- _What is required_
Stop after the line that contains "r2SCAN meta-GGA predicts that Ru2PdZn9"; until then, restate each line of the entries word for word from the very first.

:: Extracted information ::

r2SCAN+rVV10 gives a film of Sb₂Te (0001) on PdP₂O₆ (210) (remark: this method failed a lab check: work of separation) an ideal work of separation of 0.83 J m-2.

r2SCAN+rVV10 predicts that W (110) on top of rhombohedral perovskite-structured LaAlO₃ (10−14) (remark: this method failed a lab check: a work of adhesion's change between two substrates) has an ideal work of separation of 1.91 J m-2, a min(W_sep, 2γ_metal) of 1.91 J m-2 and a contact angle of 121 deg.

r2SCAN+rVV10 predicts that R-3 NaBiO3(0001) on I4/mmm Sr3Ti2O7(001) has an ideal work of separation of 0.50 J m-2, a shortest interfacial contact distance of 2.14 angstrom and an interface dipole barrier of -0.88 eV.

r2SCAN+rVV10 gives F-43m CuCl(110) on P-3m1 TiS2(0001) an ideal work of separation of 0.44 J m-2, a shortest interfacial contact distance of 2.20 angstrom and an interface dipole barrier of -1.02 eV.

r2SCAN+rVV10 gives a film of As₂Te₃ (201) on In₂Si₂O₇ (110) an ideal work of separation of 0.39 J m-2, a shortest interfacial contact distance of 2.89 angstrom and an interface dipole barrier of -0.85 eV.

r2SCAN+rVV10 gives a film of MnSb (10-11) on Pt₆Si₅ (001) an ideal work of separation of 2.24 J m-2, a shortest interfacial contact distance of 2.49 angstrom and a contact potential difference (CPD) of -1.61 eV.

r2SCAN+rVV10 predicts that Bi (0001) on top of litharge-structured SnO (001) (remark: this method failed a lab check: a work of adhesion's change between two substrates) has an ideal work of separation of 0.35 J m-2, a min(W_sep, 2γ_metal) of 0.35 J m-2 and a contact angle of 84 deg.

r2SCAN+rVV10 predicts that a film of orthorhombic perovskite BaTiO₃ (010) on LaCrO₃ (100) has an ideal work of separation of 3.32 J m-2, a shortest interfacial contact distance of 1.97 angstrom and an interface dipole barrier of -0.04 eV.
DFT results

r2SCAN meta-GGA predicts that Ru2PdZn9 (P4/mmm) has an absorption cross section per unit volume of a small sphere in water from 400 to 700 nm of 19 μm²/μm³ and an absorption cross section per unit volume of a small sphere in water from 700 to 1350 nm of 6.3 μm²/μm³.
r2SCAN+rVV10 predicts that KLiUSe3 (P21/m) has a net spin moment of 0.3 μB per atom.
r2SCAN meta-GGA gives ordered Sc0.125Ga0.875N (Cm) a m_e* (18° from [100]) of 0.21 m_0, an electron mass parallel to the b-axis of 0.21 m_0 and an effective electron mass at 18° to the ab-plane normal of 0.22 m_0.
r2SCAN meta-GGA predicts that Pd4In3Sn (Im-3m) has a real part of the dielectric function at 633 nm of -10 and an Im(ε) at 633 nm of 14.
DFT results

| Crystal | Symmetry | Case | Method | Remark | Core-level N 1s binding-energy shift (relative to the perfect crystal) [eV] |
|---|---|---|---|---|---|
| wurtzite aluminum nitride | P63mc | substitutional Re impurity at the Al site, charge 0, atom: N with 3 Al at 1.87 to 1.88 Å and 1 Re at 2.01 Å, 2.0 Å from the defect | HSE06 ΔSCF on r2SCAN geometries | such values missed their lab check | 0.07 |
Computed values

* tetragonal Hf3TiIn2Al2 (I4mm, #107): DFT (LDA) (remark: doubtful: it includes the strain energy of another functional's geometry) E_mix (ref. Ti2InAl and Hf2InAl, both P4/mmm) 5.786 meV/atom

MACE-MPA-0 (machine-learned potential) run on Cu3Co3Mg2C2 (No. 115) finished: atomic volume = 11.2 Å³/atom
r²SCAN run on NbYO2Se2 (No. 115), in the unit cell of YNbO2S2 finished: computed lowest direct bandgap = 0.220 eV
PET-OMAD-S (machine-learned potential) run on In2CdMg2SiO8 (No. 8), biaxially strained by -1.6% in the (001) plane finished: atomic volume = 11.8 Å³/atom
GGA-PBEsol run on NaMgNdHg (F-43m), +2% uniaxial strain along [001] (remark: not the ground state) finished: magnetic moment = 1.03 Bohr magnetons per atom
PET-MAD-S 1.6 (machine-learned potential) run on Ti2WHfSi4 (No. 6), uniaxially strained by +1.6% along [100] finished: E(ε) − E(0) = 3.089 meV/atom, applied uniaxial stress (σ > 0 for tension) = 4.070 GPa
HSE06@PBE run on wurtzite zinc selenide, uniaxially strained by +0.8% along [0001] finished: computed lowest direct bandgap = 2.104 eV [expt.: unstrained ZnSe (wurtzite, P63mc): band gap 2.8 eV (0 K, direct)]
GGA-PBEsol run on NaLi2Sb (No. 225), in the unit cell of Li2NaBi finished: lowest q = 0 optical phonon frequency ν_opt (minus sign if imaginary) = 124.6 cm⁻¹
EAM (force field) run on Co6MoAl (No. 187), biaxially strained by +1.6% in the (11-20) plane finished: E(ε) − E(0) = 3.704 meV/atom, mean biaxial stress (tension positive) = 3.164 GPa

DFT results

1T-CrTe<sub>2</sub>; PBE+U; longitudinal elastic wave velocity: 2.63 km s⁻¹; S-wave velocity V<sub>S</sub>: 0.981 km s⁻¹; Debye temperature (Θ<sub>D</sub>): 105 K
wurtzite AlN (P63mc); r2SCAN0; isotropic modulus of rigidity: 139 GPa; Young's modulus (isotropic average): 345 GPa; aggregate Poisson's ratio: 0.241; c<sub>11</sub>: 429 GPa; c<sub>12</sub>: 147 GPa; c<sub>13</sub>: 113 GPa; vs experimental value: shear modulus = 131 GPa, Young's modulus = 345 GPa (298 K), Poisson's ratio = 0.234 (polycrystal, ultrasonic), C11 = 410 GPa (wurtzite, 300 K), C12 = 140 GPa (wurtzite, 300 K), C13 = 99 GPa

Computed values

1. Zn12Sb5As3O24 in P1: HSE06 hybrid DFT (remark: doubtful: it includes the strain energy of another functional's geometry) E_mix (ref. Zn₃As₂O₆ and Zn₃Sb₂O₆, both P21/c) -0.962 meV per atom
compound, theory, remark, "ΔH‡ (298 K), one step [kJ/mol]"
gas-phase reaction Ca(OiPr)2 → CaH(OiPr) + Me2CO, r2SCAN-D4//ωB97M-V, not checked against measurements; the saddle lies below the separated products, 117.7
gas-phase reaction BMe2(OtBu) → BMe2(OH) + Me2C=CH2, ωB97M(2)//PBE0-D3(BJ), not checked against measurements, 232.5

* the gas-phase dissociative ionization e⁻ + Y(SiH3)3 → Y(SiH3)2 + SiH3⁺ + 2 e⁻: PBE0-D3(BJ)//ωB97X-D3(BJ) (remark: not checked against measurements) thermodynamic threshold energy at 0 K 10.60 eV
* ion-pair production in the gas phase (e + NiH2 → NiH⁺ + H⁻ + e): ωB97M-V//ωB97X-D3(BJ) (remark: not checked against measurements; a ground state's spin is unsure) thermodynamic threshold energy at 0 K 9.78 eV
* e + Ga(NH2)2 → NH2 + Ga(NH2)+ + 2e (dissociative ionization, gas phase): CCSD(T)//ωB97X-D3(BJ) (remark: not checked against measurements) thermodynamic threshold energy at 0 K 10.22 eV
* the gas-phase dissociative electron attachment e⁻ + C3H8 → C2H5⁻ + CH3, parent molecule: propane: ωB97M-V//ωB97X-D3(BJ) (remark: not checked against measurements) thermodynamic threshold energy at 0 K 4.01 eV
* gas-phase dissociative electron attachment e⁻ + SnMeF → SnMe⁻ + F: CCSD(T)//ωB97X-D3(BJ) (remark: not checked against measurements) thermodynamic threshold energy at 0 K 4.18 eV
* gas-phase ion-pair formation e⁻ + Zr(NH2)(NMe2) → Zr(NMe2)⁺ (rearranged) + NH2⁻ + e⁻: B2GP-PLYP-D3(BJ)//ωB97X-D3(BJ) (remark: not checked against measurements; a ground state's spin is unsure) thermodynamic threshold energy at 0 K 9.26 eV
* gas-phase dissociative ionization e⁻ + Rh(hfac)(cod) → Rh(cod) + hfac⁺ (rearranged) + 2 e⁻, cod: 1,5-cyclooctadiene, hfac: hexafluoroacetylacetonato: r²SCAN-D4//ωB97X-D3(BJ) (remark: not checked against measurements) thermodynamic threshold energy at 0 K 14.91 eV
* the gas-phase dissociative ionization e⁻ + Rh(allyl)(CO)2 → Rh(CO)2⁺ + allyl + 2 e⁻: r²SCAN-D4//ωB97X-D3(BJ) (remark: not checked against measurements; a ground state's spin is unsure) thermodynamic threshold energy at 0 K 11.17 eV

r2SCAN run on AlB2-type HfB2 (space group P6/mmm), (11-20)-oriented surface finished: γ_surf = 3.76 J m-2
r2SCAN run on Ni3CoTe8 (space group R-3m), (11-23)-oriented surface, ISPIN = 1 finished: γ_surf = 0.44 J m-2
r2SCAN run on BaPd (space group P63/mmc), (21-30) surface finished: γ_surf = 0.61 J m-2
r2SCAN run on K3Ca12Bi4Se3Br9 (space group R32), (13-41) surface finished: γ_surf = 0.34 J m-2
r2SCAN+rVV10 run on CsXe34I (space group P-6m2), (10-13) surface finished: γ_surf = 0.09 J m-2
r2SCAN+rVV10 run on LaPtCd2 (space group Cmcm), (112)-oriented surface finished: γ_surf = 1.18 J m-2
r2SCAN run on YNiZn11 (space group C2/m), (110) surface, no spin finished: γ_surf = 1.18 J m-2
r2SCAN+rVV10 run on RaB2O4 (space group C2/m), (001)-oriented surface finished: γ_surf = 0.46 J m-2
r2SCAN run on LiCu3ZnSi2S7 (space group P1), (100)-oriented surface finished: γ_surf = 0.43 J m-2
r2SCAN run on Y5TaWO12 (space group P-1), (01-1) surface finished: γ_surf = 1.02 J m-2
r2SCAN run on La4Ni3O10 (space group Cmce), (171)-oriented surface finished: γ_surf = 1.21 J m-2
r2SCAN run on BaSr3Ti2Ge2O12 (space group P4/mmm), (100) surface finished: γ_surf = 1.18 J m-2
r2SCAN+rVV10 run on P4S3I2 (space group Pnma), (100)-oriented surface finished: γ_surf = 0.15 J m-2
r2SCAN run on HfZrN2 (space group R-3m), (10-14)-oriented surface finished: γ_surf = 1.62 J m-2
r2SCAN run on W2AlB2 (space group Cmmm), (010)-oriented surface finished: γ_surf = 2.35 J m-2
r2SCAN run on MnCo4Al5 (space group R-3m), (11-23)-oriented surface finished: γ_surf = 2.18 J m-2
r2SCAN run on LaIr2B2 (space group Fddd), (011) surface finished: γ_surf = 1.74 J m-2
r2SCAN run on Lu2Ti3O7S2 (space group Cmc2_1), (100)-oriented surface finished: γ_surf = 0.35 J m-2
r2SCAN run on Ta15C13 (space group Immm), (001)-oriented surface finished: γ_surf = 1.54 J m-2
r2SCAN run on Li4Cu2AlSn2BS10 (space group P2221), (310) surface finished: γ_surf = 0.49 J m-2
r2SCAN+rVV10 run on K2BaSiTe4 (space group I-42m), (110)-oriented surface (remark: may be polar) finished: γ_surf = 0.61 J m-2
r2SCAN run on Cu2S (space group P-31c), (2-1-12)-oriented surface (remark: perhaps lowered by a distortion) finished: γ_surf = 0.09 J m-2
r2SCAN+rVV10 run on Na2HgSn2F12 (space group R-3), (10-11) surface finished: γ_surf = 0.50 J m-2
r2SCAN run on TiSi (space group Cmcm), (101)-oriented surface finished: γ_surf = 1.61 J m-2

Ba3Ag4As4 (space group Immm); r²SCAN+rVV10; imaginary part of the interband dielectric function at 0.5 eV 4.4; imaginary part of the interband dielectric function at 0.75 eV 4.9; imaginary part of the interband dielectric function at 1 eV 6.0; imaginary part of the interband dielectric function at 1.25 eV 7.6; imaginary part of the interband dielectric function at 1.5 eV 7.2; imaginary part of the interband dielectric function at 2 eV 7.5
AgAu2Ca3 (space group #123); r2SCAN; Ca 3d projected DOS at the Fermi level (states/eV per Ca atom) 0.73; Ag 4d projected DOS at the Fermi level (states/eV per Ag atom) 0.030; Au 5d projected DOS at the Fermi level (states/eV per Au atom) 0.049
{"formula": "trigonal Ba₂H₃Br", "sg": "P-3m1, No. 164", "xc": "r2SCAN", "thermal pressure slope ∂Pth/∂T along a at 300 K [MPa/K]": 2.1, "b-axis thermal pressure coefficient at 300 K [MPa/K]": 2.1, "temperature derivative of thermal pressure in the c direction at 300 K [MPa/K]": 2.1}
{"formula": "trigonal yttrium magnesium copper phosphide (YMgCuP₂)", "sg": "P3m1, No. 156", "xc": "r2SCAN", "remark": "signs depend on the cell's orientation", "piezoelectric strain coefficient d15 [pC/N]": -8.0, "piezoelectric strain coefficient d22 [pC/N]": 2.6, "piezoelectric strain coefficient d31 [pC/N]": -9.4, "piezoelectric strain coefficient d33 [pC/N]": 40.8}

Computed values

Compound; Space group; System; Functional; Result
In2GaP3; Imm2; neutral gallium-site vacancy (V_Ga), 30-atom simulation cell; PBEsol; "calculated widest gap near the Fermi level 0.820 eV; calculated gap between filled and empty levels 0.000 eV"
ordered Al0.875In0.125N; P3m1; -; PBEsol; volume 11.0 Å³ per atom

First-principles data

## rhombohedral Al8 Pt6 Si1 [#148]
DFT-HSE06 results
calculated VBM–CBM gap: 0.00 eV

## orthorhombic As1 La5 P4 [#71]
DFT-HSE06 results
remark: doubtful: the gap is so narrow that the bands may be crossed or inverted
calculated VBM–CBM gap: 0.11 eV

Calculated properties

Within GGA-PBEsol, Z-phase NbCrN (-0.8% biaxial strain in the (100) plane) is found to have a density of states within about 0.2 eV of the Fermi level of 0.382 states/eV per atom, an energy relative to the unstrained cell of 2.493 meV/atom and a mean in-plane stress, positive in tension of -4.479 GPa.

Within DFT-LDA, InSnSb (I4mm, No. 107) is found to have a density of states within about 0.2 eV of the Fermi level of 0.541 states/eV per atom and a mean Fermi velocity of 10.36 10⁵ m/s.

Within HSE, Y4Cu2ZnGa (R-3m, No. 166) is found to have a density of states within about 0.2 eV of the Fermi level of 0.515 states/eV per atom.

Within HSE, ordered Ta0.5Nb0.5Pd3 (P-6m2, No. 187) (+2% biaxial strain in the (11-20) plane) is found to have a density of states within about 0.2 eV of the Fermi level of 0.383 states/eV per atom.

Within SCAN+rVV10, Ta7Mo (R-3m, No. 166) (+2.4% uniaxial strain along [1-100]) is found to have a density of states within about 0.2 eV of the Fermi level of 1.155 states/eV per atom.

Within r²SCAN, Cu8Ga (I4/mmm, No. 139) is found to have a density of states within about 0.2 eV of the Fermi level of 0.310 states/eV per atom.

Within SCAN, WTi2Se6 (P-31m, No. 162) is found to have a density of states within about 0.2 eV of the Fermi level of 0.203 states/eV per atom, a spin polarisation near the Fermi level of 79.05 % and a largest spin moment on one atom of 1.551 μB.

Pd5PbP (P4/mmm, No. 123) was studied in GGA-PBEsol, where its density of states within about 0.2 eV of the Fermi level equals 0.407 states/eV per atom.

First-principles data

According to r²SCAN+U, FeKO₆Se₂ (space group R3̄, No. 148) has a density of 3.76 g/cm³ and an energy above competing phases of 35 meV/atom.
At the r²SCAN+rVV10 level, BrFN₂Ti₂ (space group P4/nmm, No. 129) shows a density of 3.83 g/cm³ and a cohesive energy of 5.69 eV/atom.
At the r²SCAN level, Cs₂Te₃Zr (space group Cmcm, No. 63) shows a density of 4.46 g/cm³, an energy above competing phases of -37 meV/atom and a cohesive energy of 3.60 eV/atom.
At the r²SCAN+rVV10 level, Mn₄PbTe₂₀Y₃ (space group Pmm2, No. 25) shows a density of 6.09 g/cm³, an energy above competing phases of 68 meV/atom, a cohesive energy of 3.47 eV/atom and a states at Fermi level of 0.31 per eV per atom.
At the r²SCAN level, osmium disilicide (space group Cmce, No. 64) shows a density of 9.66 g/cm³, an energy above competing phases of -105 meV/atom and a cohesive energy of 6.30 eV/atom. Measurements on it find a density of 9.66 g/cm³ (orthorhombic).
According to r²SCAN, MoOs3Si4 (space group R3) has a density of 11.97 g/cm³, an energy above competing phases of 48 meV/atom, a cohesive energy of 6.43 eV/atom and a states at Fermi level of 0.57 per eV per atom.
According to r²SCAN, BeB2O4 (space group Pc) has a density of 3.20 g/cm³, an energy above competing phases of 37 meV/atom and a cohesive energy of 6.60 eV/atom.
At the r²SCAN+rVV10 level, HfLuNb₃O₂₀W₃ (space group Cmm2, No. 35) shows a density of 6.84 g/cm³, an energy above competing phases of 142 meV/atom and a cohesive energy of 6.81 eV/atom.
According to r²SCAN, AlB₄Li (space group P6/mmm, No. 191) has a density of 2.47 g/cm³, an energy above competing phases of 66 meV/atom, a cohesive energy of 5.13 eV/atom and a states at Fermi level of 0.19 per eV per atom.
According to r²SCAN, Ba₃O₉Y₄ (space group R3̄c, No. 167) has a density of 5.56 g/cm³, an energy above competing phases of -3 meV/atom and a cohesive energy of 6.49 eV/atom.
At the r²SCAN+rVV10 level, barium cyanamide (space group Pnma, No. 62) shows a density of 3.83 g/cm³, an energy above competing phases of 25 meV/atom and a cohesive energy of 5.84 eV/atom. Experimentally, BaCN2 (orthorhombic, Pn21a or Pnma) has a density of 3.11 g/cm³ (single crystal, X-ray density, X-ray diffraction).
According to r²SCAN, CaOs₃PtSb₁₂ (space group R3̄, No. 148) has a density of 9.12 g/cm³, an energy above competing phases of -21 meV/atom and a cohesive energy of 3.99 eV/atom.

{"compound": "Bi2OSF2", "space_group": "No. 26", "method": "r2SCAN+rVV10", "average net Bader charge per Bi atom [e]": 1.86, "average net Bader charge per O atom [e]": -1.23, "average net Bader charge per S atom [e]": -0.90, "average net Bader charge per F atom [e]": -0.80}
{"compound": "CaMnIn4Se8", "space_group": "R3m", "method": "r2SCAN+rVV10", "elastic stiffness C11 [GPa]": 83.0, "elastic stiffness C12 [GPa]": 51.5, "elastic stiffness C13 [GPa]": 43.2, "elastic stiffness C33 [GPa]": 74.9, "elastic stiffness C44 [GPa]": 10.5, "elastic stiffness C14 [GPa]": 8.8}
{"compound": "CoP3O9", "space_group": "No. 56", "method": "r2SCAN+U", "largest sphere-integrated spin magnetisation [Bohr magnetons]": 3.09, "average spin splitting within 1 eV below the valence band maximum [eV]": 0.013, "mean spin-splitting energy over the first 1 eV of the unoccupied bands [eV]": 0.002, "total energy of the lowest non-AM ordering minus that of the lowest AM ordering [meV per magnetic atom]": -0.1}
{"compound": "LiErSn", "space_group": "No. 186", "method": "r²SCAN", "DOS at the Fermi level [per eV per atom]": 0.18}
{"compound": "Zr3As2P", "space_group": "No. 71", "method": "r²SCAN", "imaginary part of the interband dielectric function at 3 eV": 12, "imaginary part of the interband dielectric function at 5 eV": 11}
{"compound": "Rb2MnPo2S6", "space_group": "No. 193", "method": "r2SCAN+rVV10", "Vzz(Rb) [×10²¹ V/m²]": -5.81, "quadrupole asymmetry parameter for rubidium": 0.00, "magnitude of the Rb quadrupole coupling constant [MHz]": 18.8, "highest NQR transition frequency for Rb [MHz]": 9.38, "Vzz(Mn) [×10²¹ V/m²]": 0.186, "quadrupole asymmetry parameter for manganese": 0.00}
{"compound": "Ce2Tc2Ge2C", "space_group": "No. 12", "method": "r²SCAN", "average net Bader charge per Ce atom [e]": 1.52, "average net Bader charge per Tc atom [e]": -0.09, "average net Bader charge per Ge atom [e]": -0.76, "average net Bader charge per C atom [e]": -1.33}
{"compound": "MnAuZn2", "space_group": "Fm-3m", "method": "r²SCAN", "magnetic moment at the Mn site [Bohr magnetons]": 4.02, "magnetic moment at the Au site [Bohr magnetons]": 0.05}
{"compound": "La2ZnPdO6", "space_group": "No. 148", "method": "r²SCAN", "elastic stiffness C11 [GPa]": 260, "elastic stiffness C12 [GPa]": 140, "elastic stiffness C13 [GPa]": 124, "elastic stiffness C33 [GPa]": 210, "elastic stiffness C44 [GPa]": 60.9, "elastic stiffness C14 [GPa]": -3.9}
{"compound": "Y2Te3", "space_group": "No. 15", "method": "r2SCAN+rVV10", "electron effective mass m* [m0]": 0.33}
{"compound": "CoSO4", "space_group": "No. 31", "method": "r2SCAN+U", "cobalt 3d occupation number per atom": 7.2, "centroid of the occupied Co 3d PDOS (E_VBM = 0) [eV]": -2.60, "sulfur 3p occupation number per atom": 1.2, "centroid of the occupied S 3p PDOS (E_VBM = 0) [eV]": -6.93, "oxygen 2p occupation number per atom": 4.9, "centroid of the occupied O 2p PDOS (E_VBM = 0) [eV]": -3.75}
{"compound": "TaNbC", "space_group": "No. 62", "method": "r²SCAN", "ΔHf [eV atom⁻¹]": -0.6}
{"compound": "MgCo2V2O8", "space_group": "No. 6", "method": "r2SCAN+U", "atomic volume [Å³ per atom]": 12}
{"compound": "Mg3Ni5O8", "space_group": "R-3m", "method": "r2SCAN+U", "net magnetization [T]": 0.47}
{"compound": "NdMnO4", "space_group": "No. 141", "method": "r2SCAN+U", "effective mass of holes in the a–b plane [m0]": 7.0, "m*h,∥c [m0]": 1.9}
{"compound": "Ca3Au2Sn", "space_group": "No. 123", "method": "r²SCAN", "product of resistivity and electron mean free path along the least favourable axis [×10⁻¹⁶ Ω m²]": 27.6}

Computed values

* tetragonal Ti₆MoWCo₄ [No. 139]: SCAN (remark: doubtful: it includes the strain energy of another functional's geometry) energy relative to the composition-weighted average of Ti₃WCo₂ and Ti₃MoCo₂ in their P4/mmm forms 0.456 meV atom⁻¹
r2SCAN meta-GGA predicts that interstitial H at the (113) twin boundary of C54-TiSi2 (1.4 solute atoms per nm², with a the shortest axis and c the longest) (remark: not checked against measurements) has a ΔE_seg, most stable site, referenced to the like site in bulk TiSi2 (negative for binding) of -0.60 eV.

First-principles data

Formula & Symmetry & Method & Volume [Å³/atom] & experiment \\
\hline
rock-salt SnS & Fm-3m & PET-OMat-S (machine-learned potential) & 25.0 & volume 24.39 Å³/atom (diffraction) \\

In the lab, BaLu2Se4 (Pnma) shows a volume of 27.54 Å³/atom (293 K, diffraction). With r2SCAN, we obtain for BaLu2Se4 in Pnma a volume of 27.9 Å³ per atom.
Calculations on Ta2NbS6 in P-31m with r2SCAN+D4 yield a volume of 19.8 Å³ per atom.
Calculations on Cu2InAlSe3S in P1 with r2SCAN+rVV10 yield a volume of 21.9 Å³ per atom.
With r2SCAN, we obtain for CaY in R-3m a volume of 37.4 Å³ per atom.
Experiment gives Ca2Bi (I4/mmm) a volume of 30.71 Å³/atom (diffraction). Calculations on Ca2Bi in I4/mmm with r2SCAN+rVV10 yield a volume of 32.6 Å³ per atom.
Measurements on ZnMoO4 (P-1) find a volume of 14.27 Å³/atom (diffraction). With r2SCAN+U+rVV10, we obtain for ZnMoO4 in P2/c a volume of 10.8 Å³ per atom.
Calculations on CuV2O6 in P-1 with r2SCAN+U yield a volume of 12.2 Å³ per atom.
With r2SCAN+U+rVV10, we obtain for MoBrCl3 in P-1 a volume of 25.8 Å³ per atom.
With HSE06, we obtain for Mg(SCN)2 in C2/c a volume of 18.6 Å³ per atom.
Calculations on Zr2CSe MAX phase with r2SCAN+rVV10 yield a volume of 16.4 Å³ per atom.
Calculations on LaY7O12 in C2/c with r2SCAN yield a volume of 15.3 Å³ per atom.
With r2SCANh, we obtain for Ag16Zn8WSi7O32 in P1 a volume of 13.3 Å³ per atom.
Calculations on HfTi2AlN in Cmcm with r2SCAN yield a volume of 14.8 Å³ per atom.
Calculations on Ag3Hg2In3Te8 in P-4 with r2SCAN+rVV10 yield a volume of 33.8 Å³ per atom.
Calculations on Ruddlesden-Popper SrLa2Al2O7 in I4/mmm with r2SCAN yield a volume of 12.1 Å³ per atom.
With r2SCAN+rVV10, we obtain for SrAg6Ga2 in P4/mmm a volume of 19.3 Å³ per atom.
compound & space group & method & elastic constant (C11) [GPa] & elastic constant (C12) [GPa] & elastic constant (C13) [GPa] & elastic constant (C33) [GPa] & elastic constant (C44) [GPa] & elastic constant (C66) [GPa] \\
\hline
BaNi4In6 & I-42m & DFT (r2SCAN) & 154 & 33.2 & 53.2 & 150 & 48.1 & 37.4 \\
LaPtGeO & P4/nmm & DFT (r2SCAN) & 165 & 58.1 & 69.7 & 98.8 & 37.8 & 19.9 \\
{"formula": "aluminum antimonide", "case": "thin (100)-oriented layer, approx. thickness 14 Å, P instead of the outermost Sb", "xc": "LDA", "remark": "doubtful", "electronic density of states near the Fermi level (within about 0.2 eV) [states/eV per atom]": 0.539}
{"formula": "titanium monosilicide", "case": "thin (100)-oriented layer, approx. thickness 11 Å, Ta instead of the outermost Ti", "xc": "LDA+SOC", "remark": "doubtful", "electronic density of states near the Fermi level (within about 0.2 eV) [states/eV per atom]": 0.639}
{"formula": "Ti4NbRu5", "sg": "P4/m", "xc": "LDA", "remark": "doubtful", "electronic density of states near the Fermi level (within about 0.2 eV) [states/eV per atom]": 0.360}
{"formula": "lanthanum diiodide", "sg": "I4/mmm", "xc": "LDA (VWN)", "electronic density of states near the Fermi level (within about 0.2 eV) [states/eV per atom]": 0.418, "mean carrier speed at the Fermi energy [10⁵ m/s]": 4.190}
{"formula": "hafnium mononitride", "sg": "P6_3mc", "case": "(11-20) face, thickness t = 5.2 Å", "xc": "rev-vdW-DF2", "electronic density of states near the Fermi level (within about 0.2 eV) [states/eV per atom]": 0.473}
{"formula": "Cr3B4", "sg": "Immm", "case": "(100) face, thickness t = 4.3 Å", "xc": "PBEsol", "remark": "doubtful", "electronic density of states near the Fermi level (within about 0.2 eV) [states/eV per atom]": 0.806}
{"formula": "BaPtSi3", "sg": "I4mm", "case": "(100) face, thickness t = 8.8 Å", "xc": "r²SCAN", "electronic density of states near the Fermi level (within about 0.2 eV) [states/eV per atom]": 0.396}
{"formula": "δ′-Ti2N", "sg": "I41/amd", "case": "(110) surface, 7.3 Å film", "xc": "PBE", "electronic density of states near the Fermi level (within about 0.2 eV) [states/eV per atom]": 0.905}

:::

- _Solution to this problem_
r2SCAN+rVV10 gives a film of Sb₂Te (0001) on PdP₂O₆ (210) (remark: this method failed a lab check: work of separation) an ideal work of separation of 0.83 J m-2.

r2SCAN+rVV10 predicts that W (110) on top of rhombohedral perovskite-structured LaAlO₃ (10−14) (remark: this method failed a lab check: a work of adhesion's change between two substrates) has an ideal work of separation of 1.91 J m-2, a min(W_sep, 2γ_metal) of 1.91 J m-2 and a contact angle of 121 deg.

r2SCAN+rVV10 predicts that R-3 NaBiO3(0001) on I4/mmm Sr3Ti2O7(001) has an ideal work of separation of 0.50 J m-2, a shortest interfacial contact distance of 2.14 angstrom and an interface dipole barrier of -0.88 eV.

r2SCAN+rVV10 gives F-43m CuCl(110) on P-3m1 TiS2(0001) an ideal work of separation of 0.44 J m-2, a shortest interfacial contact distance of 2.20 angstrom and an interface dipole barrier of -1.02 eV.

r2SCAN+rVV10 gives a film of As₂Te₃ (201) on In₂Si₂O₇ (110) an ideal work of separation of 0.39 J m-2, a shortest interfacial contact distance of 2.89 angstrom and an interface dipole barrier of -0.85 eV.

r2SCAN+rVV10 gives a film of MnSb (10-11) on Pt₆Si₅ (001) an ideal work of separation of 2.24 J m-2, a shortest interfacial contact distance of 2.49 angstrom and a contact potential difference (CPD) of -1.61 eV.

r2SCAN+rVV10 predicts that Bi (0001) on top of litharge-structured SnO (001) (remark: this method failed a lab check: a work of adhesion's change between two substrates) has an ideal work of separation of 0.35 J m-2, a min(W_sep, 2γ_metal) of 0.35 J m-2 and a contact angle of 84 deg.

r2SCAN+rVV10 predicts that a film of orthorhombic perovskite BaTiO₃ (010) on LaCrO₃ (100) has an ideal work of separation of 3.32 J m-2, a shortest interfacial contact distance of 1.97 angstrom and an interface dipole barrier of -0.04 eV.
DFT results

r2SCAN meta-GGA predicts that Ru2PdZn9 (P4/mmm) has an absorption cross section per unit volume of a small sphere in water from 400 to 700 nm of 19 μm²/μm³ and an absorption cross section per unit volume of a small sphere in water from 700 to 1350 nm of 6.3 μm²/μm³.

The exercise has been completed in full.